Electricity Restructuring and the Failure to Quarantine the Monopoly

Lynne Kiesling

In 2011, roughly fifteen years after the passage of the first state-level electricity regulation restructuring legislation (in states like California, Pennsylvania, Maine, …), retail competition for residential customers remains anemic in most of the 15 states + DC that have implemented restructuring and allow retail choice.

Lots of possible theories exist for such weak competition — high customer acquisition costs, incumbent default service contracts as an entry barrier, regulation-mandated full depreciation of long-lived incumbent assets as a barrier to innovation, customer indifference, to name a few. Out of this set, the state where retail rivalry for residential customers has been most robust is Texas, with multiple retail firms offering a variety of traditional and green electricity products. At this point they are still competing primarily on price, not on product differentiation (such as dynamic pricing) other than green power, and not through bundling with other services to the home. If consumers value those products I expect them to develop as the distribution wires companies implement their digital meter installations, which will enable more variety and better information flow and customer engagement.

Based on my previous Texas work and on some reading I’ve been doing on the history of telephone regulation for a paper I’m working on, I want to explore another hypothesis: Texas has done a better job than the other 14 states + DC of quarantining the monopoly.

What does “quarantine the monopoly” mean? The phrase arises from the work of William Baxter, now a law professor at Stanford, who in his position as Assistant Attorney General in the U.S. Department of Justice in the 1980s was the primary architect of the settlement of the U.S. vs. AT&T case that led to AT&T’s divestiture in 1982. One of Baxter’s principal concerns regarding the welfare effects of the AT&T monopoly was what came to be known as Baxter’s Law, or the Bell Doctrine — “regulated monopolies have the incentive and opportunity to monopolize related markets in which their monopolized service is an input”, to quote Joskow and Noll’s outstanding 1999 paper on the Bell Doctrine. If there is sufficient rivalry or potential rivalry in that related market, then allowing monopolist participation in that market could reduce or stifle competition, enabling the monopolist to extend its monopoly into the related market, one result of which would be reduced output, higher prices, and deadweight loss arising in that related market.

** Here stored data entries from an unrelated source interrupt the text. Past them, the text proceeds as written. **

Relaxed surfaces of IrRh7Al8 (Pm-3m)

Miller indices refer to the conventional cell with roughly a = 6.0 Å. A slab's termination, or an adsorbate's site, needn't be the most stable one. Unless it was free, the lattice is the bulk crystal's, which may come from another functional.

A (110) slab (24 Al, 3 Ir and 21 Rh atoms), relaxed in r2SCAN with the first 16 atoms held:
48
Lattice="5.9592 0 0 0 8.4276 0 0 0 24.8788" pbc="T T F"
Al 1.493 0 11.392
Al 4.466 0 11.392
Rh 0 2.107 11.388
Rh 2.98 2.107 11.388
Al 1.493 4.214 11.384
Al 4.466 4.214 11.384
Rh 0 6.321 11.388
Rh 2.98 6.321 11.388
Rh 0 0 13.495
Rh 2.98 0 13.495
Al 1.493 2.103 13.495
Al 4.466 2.103 13.495
Ir 0 4.214 13.495
Rh 2.98 4.214 13.495
Al 1.493 6.325 13.495
Al 4.466 6.325 13.495
Al 1.487 0 7.106
Al 4.472 0 7.106
Al 1.487 4.214 7.1
Al 4.472 4.214 7.1
Rh 0 2.107 7.264
Rh 2.98 2.111 7.263
Rh 0 6.321 7.264
Rh 2.98 6.317 7.263
Al 1.493 2.11 9.247
Al 4.467 2.11 9.247
Al 1.493 6.317 9.247
Al 4.467 6.317 9.247
Ir 0 0 9.327
Rh 2.98 0 9.326
Rh 0 4.214 9.325
Rh 2.98 4.214 9.325
Rh 0 2.115 15.548
Rh 0 6.313 15.548
Al 1.492 0 15.629
Al 4.467 0 15.629
Rh 2.98 2.106 15.562
Al 1.492 4.214 15.642
Al 4.468 4.214 15.642
Rh 2.98 6.322 15.562
Ir 0 0 17.61
Rh 2.98 0 17.621
Rh 0 4.214 17.621
Rh 2.98 4.214 17.622
Al 1.477 2.102 17.796
Al 4.482 2.102 17.796
Al 1.477 6.326 17.796
Al 4.482 6.326 17.796

A (211) slab (40 Al, 5 Ir and 35 Rh atoms), relaxed in r2SCAN:
80
Lattice="8.4276 0 0 0 10.3217 0 0 0 26.5091" pbc="T T F"
Al 6.32 4.269 7.312
Al 6.287 9.429 7.3
Rh 6.311 1.733 7.389
Rh 6.323 6.888 7.379
Al 0.04 2.527 8.344
Al 4.143 2.512 8.331
Al 4.18 7.696 8.333
Al 0.032 7.686 8.36
Rh 4.241 5.08 8.484
Rh 8.406 5.082 8.487
Rh 8.383 10.245 8.473
Ir 4.242 10.252 8.5
Al 2.097 0.833 9.43
Al 2.113 5.985 9.464
Al 6.322 0.806 9.633
Rh 2.103 3.391 9.596
Al 6.32 5.964 9.621
Rh 2.112 8.555 9.587
Rh 6.321 3.381 9.709
Rh 6.332 8.533 9.714
Rh 0.015 1.697 10.844
Al 0.016 4.271 10.814
Al 4.198 4.28 10.808
Ir 0.019 6.856 10.85
Rh 4.204 6.863 10.843
Al 0.024 9.442 10.807
Al 4.207 9.44 10.826
Rh 4.201 1.707 10.858
Al 2.106 2.576 11.998
Rh 6.324 5.153 12.049
Al 2.116 7.739 12.003
Rh 2.111 10.315 12.047
Rh 6.327 10.31 12.05
Al 6.325 2.557 12.054
Rh 2.11 5.155 12.058
Al 6.323 7.72 12.06
Al 0.015 0.862 13.246
Al 4.208 0.856 13.256
Rh 0.008 3.441 13.255
Ir 4.208 3.441 13.255
Al 0.015 6.019 13.263
Al 4.208 6.025 13.253
Rh 0.014 8.601 13.255
Rh 4.209 8.601 13.255
Al 6.323 9.483 14.449
Rh 2.11 1.726 14.451
Rh 6.324 1.728 14.46
Al 2.106 4.305 14.512
Al 6.325 4.324 14.455
Rh 2.111 6.888 14.462
Rh 6.327 6.893 14.459
Al 2.116 9.464 14.506
Ir 0.019 0.025 15.659
Rh 4.204 0.018 15.667
Al 0.016 2.61 15.695
Al 4.198 2.602 15.701
Rh 0.015 5.185 15.665
Rh 4.201 5.174 15.651
Al 0.024 7.761 15.702
Al 4.207 7.763 15.683
Rh 6.321 3.5 16.8
Rh 6.332 8.67 16.795
Al 6.32 0.917 16.888
Rh 2.103 3.49 16.913
Al 6.322 6.075 16.876
Rh 2.112 8.648 16.922
Al 2.113 0.896 17.045
Al 2.097 6.048 17.08
Rh 4.241 1.801 18.025
Rh 8.406 1.799 18.022
Ir 4.242 6.95 18.009
Rh 8.383 6.958 18.036
Al 0.032 9.517 18.149
Al 0.04 4.354 18.165
Al 4.143 4.369 18.178
Al 4.18 9.507 18.176
Rh 6.311 5.148 19.12
Rh 6.323 10.315 19.13
Al 6.32 2.612 19.197
Al 6.287 7.774 19.209

A (321) slab (56 Al, 7 Ir and 49 Rh atoms), relaxed in r2SCAN with the first 48 atoms held:
112
Lattice="10.3217 0 0 3.4406 12.8734 0 0 0 26.2898" pbc="T T F"
Al 7.743 6.897 11.147
Al 0.862 0.455 11.153
Rh 3.441 0.46 11.152
Al 6.019 0.464 11.15
Rh 8.601 0.46 11.152
Al 2.579 6.896 11.156
Rh 5.161 6.896 11.152
Rh 10.322 6.896 11.152
Rh 3.441 4.598 11.948
Al 6.019 4.594 11.945
Rh 8.601 4.598 11.948
Rh 5.161 11.034 11.948
Al 7.736 11.034 11.948
Ir 10.322 11.034 11.948
Al 12.907 11.034 11.948
Al 11.184 4.601 11.951
Rh 1.72 2.299 12.744
Al 4.302 2.3 12.74
Rh 6.881 2.299 12.744
Al 9.46 2.298 12.749
Rh 3.441 8.736 12.744
Al 6.019 8.74 12.743
Rh 8.601 8.736 12.744
Al 11.184 8.731 12.746
Rh 0 0 13.541
Rh 5.161 0 13.541
Al 7.743 0.004 13.544
Rh 1.72 6.437 13.541
Al 4.295 6.437 13.541
Ir 6.881 6.437 13.541
Al 9.467 6.437 13.541
Al 6.019 12.87 13.537
Al 2.579 4.143 14.335
Rh 5.161 4.138 14.337
Al 7.743 4.133 14.339
Rh 10.322 4.138 14.337
Al 4.302 10.575 14.332
Rh 6.881 10.575 14.337
Al 9.46 10.574 14.342
Rh 12.042 10.575 14.337
Al 0.855 1.839 15.133
Ir 3.441 1.839 15.133
Al 6.026 1.839 15.133
Rh 8.601 1.839 15.133
Al 2.579 8.272 15.13
Rh 5.161 8.276 15.133
Al 7.743 8.279 15.137
Rh 10.322 8.276 15.133
Al 4.323 11.888 7.284
Al 9.441 11.896 7.285
Ir 6.905 11.878 7.401
Rh 12.091 11.888 7.376
Al 7.705 9.576 7.937
Al 12.864 9.569 7.928
Rh 5.11 9.617 8.074
Rh 10.279 9.634 8.07
Al 4.272 0.96 8.726
Al 9.43 0.971 8.733
Al 5.979 7.294 8.667
Al 11.166 7.314 8.673
Rh 1.662 0.865 8.845
Rh 6.821 0.861 8.841
Ir 3.404 7.364 8.861
Rh 8.572 7.357 8.855
Al 4.291 5.042 9.457
Al 9.447 5.021 9.472
Rh 1.697 5.103 9.639
Rh 6.854 5.102 9.64
Rh 3.41 11.462 9.642
Al 5.981 11.471 9.595
Al 11.149 11.483 9.566
Rh 8.575 11.459 9.659
Al 2.559 2.799 10.201
Al 7.725 2.801 10.179
Rh 5.128 2.767 10.339
Ir 10.296 2.764 10.343
Al 9.438 9.163 10.343
Al 4.276 9.17 10.354
Rh 6.853 9.19 10.397
Rh 12.007 9.203 10.406
Rh 3.468 5.972 15.941
Rh 8.63 5.971 15.94
Rh 5.188 12.415 15.886
Al 7.763 12.439 15.939
Rh 10.347 12.415 15.886
Al 12.921 12.447 15.935
Al 6.046 5.939 16.08
Al 11.199 5.935 16.098
Rh 1.746 3.635 16.647
Rh 6.909 3.634 16.647
Ir 3.471 10.15 16.638
Rh 8.629 10.149 16.638
Al 6.053 10.126 16.715
Al 11.206 10.127 16.714
Al 4.313 3.701 16.806
Al 9.475 3.709 16.81
Rh 5.193 1.375 17.432
Rh 10.348 1.377 17.431
Rh 6.941 7.873 17.443
Rh 12.096 7.873 17.441
Al 4.326 7.783 17.548
Al 9.491 7.771 17.549
Al 2.605 1.427 17.593
Al 7.765 1.427 17.598
Rh 6.919 11.979 18.215
Rh 12.074 11.982 18.212
Al 4.326 12.017 18.334
Al 9.491 12.022 18.335
Rh 5.108 9.718 18.923
Rh 10.265 9.718 18.916
Al 7.721 9.714 18.986
Al 12.876 9.714 18.996

A (210) slab (32 Al, 4 Ir and 28 Rh atoms), relaxed in r2SCAN with the first 28 atoms held:
64
Lattice="5.9592 0 0 0 13.3252 0 0 0 25.0055" pbc="T T F"
Rh 0 3.998 10.503
Rh 2.98 3.998 10.503
Ir 0 10.66 10.503
Rh 2.98 10.66 10.503
Al 1.493 5.998 11.165
Al 4.466 5.998 11.165
Al 1.493 12.663 11.17
Al 4.466 12.663 11.17
Rh 0 1.333 11.835
Rh 2.98 1.333 11.835
Rh 0 7.995 11.835
Rh 2.98 7.995 11.835
Al 1.493 3.327 12.5
Al 4.466 3.327 12.5
Al 1.493 9.993 12.505
Al 4.466 9.993 12.505
Ir 0 5.33 13.168
Rh 2.98 5.33 13.168
Rh 0 11.993 13.168
Rh 2.98 11.993 13.168
Al 1.493 0.668 13.83
Al 4.466 0.668 13.83
Al 1.493 7.333 13.835
Al 4.466 7.333 13.835
Rh 0 2.665 14.5
Rh 2.98 2.665 14.5
Rh 0 9.328 14.5
Rh 2.98 9.328 14.5
Al 1.489 0.896 7.302
Al 4.47 0.896 7.302
Ir 0 2.721 7.949
Rh 2.98 2.713 7.945
Rh 0 9.346 7.988
Rh 2.98 9.338 7.981
Al 1.478 4.747 8.382
Al 4.481 4.747 8.382
Al 1.497 11.244 8.442
Al 4.462 11.244 8.442
Rh 0 13.236 9.111
Rh 2.98 13.252 9.102
Rh 0 6.602 9.224
Rh 2.98 6.589 9.22
Al 1.49 2.012 9.848
Al 4.47 2.012 9.848
Al 1.495 8.589 9.79
Al 4.464 8.589 9.79
Al 1.489 4.736 15.218
Al 4.47 4.736 15.218
Al 1.492 11.311 15.157
Al 4.468 11.311 15.157
Rh 0 6.732 15.78
Rh 2.98 6.731 15.784
Ir 0 0.076 15.893
Rh 2.98 0.074 15.887
Al 1.48 2.085 16.557
Al 4.479 2.085 16.557
Al 1.486 8.581 16.608
Al 4.473 8.581 16.608
Rh 0 3.994 17.026
Rh 2.98 3.975 17.017
Rh 0 10.604 17.052
Rh 2.98 10.605 17.056
Al 1.487 12.418 17.702
Al 4.472 12.418 17.702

Baxter’s argument was that the best feasible approach to such a situation, in which a regulated monopolist sits in the middle of a vertical supply chain with competitive or potentially competitive markets on either or both sides, is to quarantine the monopoly by restricting its market participation to its regulated functions. The best way to do this is to separate the ownership and control of the regulated functions from the other vertically-related functions.

Most of the restructured states in the US have failed to quarantine the monopoly in electricity. Regulated wires companies continue to participate in retail markets in states that have granted the default residential service contract to the incumbent, perpetuating the monopolist’s presence in the retail market. While they cannot use that contract to raise retail prices and hence raise their profits, their incumbency still provides an entry barrier in the retail market for residential customers, a market that already has substantial customer acquisition costs and a customer culture that is not yet accustomed to or aware of the potential value creation arising from novel energy-related services and bundles.

Texas, however, quarantined the wires monopoly very clearly in its implementation of restructuring. Incumbents were not permitted to provide default service in their native regulated territories, and they are only permitted to provide wires-related services, which includes metering. Texas has done a better job than the other states of applying the Bell Doctrine in electricity.

 

2 thoughts on “Electricity Restructuring and the Failure to Quarantine the Monopoly”

  1. I have never understood why any incumbent would choose to be the default provider. In the states I have studied, the risks of being the default provider were intolerable for a regulated entity.

  2. Hi Lynne,

    You have resurfaced an old but always timely issue that is in synchronicity with Jesse Berts Smart Grid Talk Tuesday Topic Economy at risk: How electricity could save the U.S. from itself.

    Next was my response:

    Hint: Start With a Clean Slate, as I did, to Save the U.S. from Itself

    “The beginning is the most important part of the work.”
    Plato 4th Century B.C.

    As sort of a reengineering project of the power industry as a whole, the US needs to go back to when it made the huge architecting mistake, aka Open Transmission Access, as a result of the Energy Policy Act of 1992.

    According to Bill Sweet blog post FERC Issues Major Rule to Encourage Grid Expansion, of July 29, 2011, in the digital edition of the IEEE Spectrum, together with Order 890, FERC Order 1000 “… represents the most important US Power Grid Reform since the system was opened to wholesale competition with order 888 in 1996.” Please take a close look at Order 1000 and ask: Is that a reminder of the need to start with a clean slate?

    To save the U.S. from itself, I suggested last year the EWPC blog post Why the IEEE Smart Grid World Forum Requires Learning About T&D Transportation Ultraquality.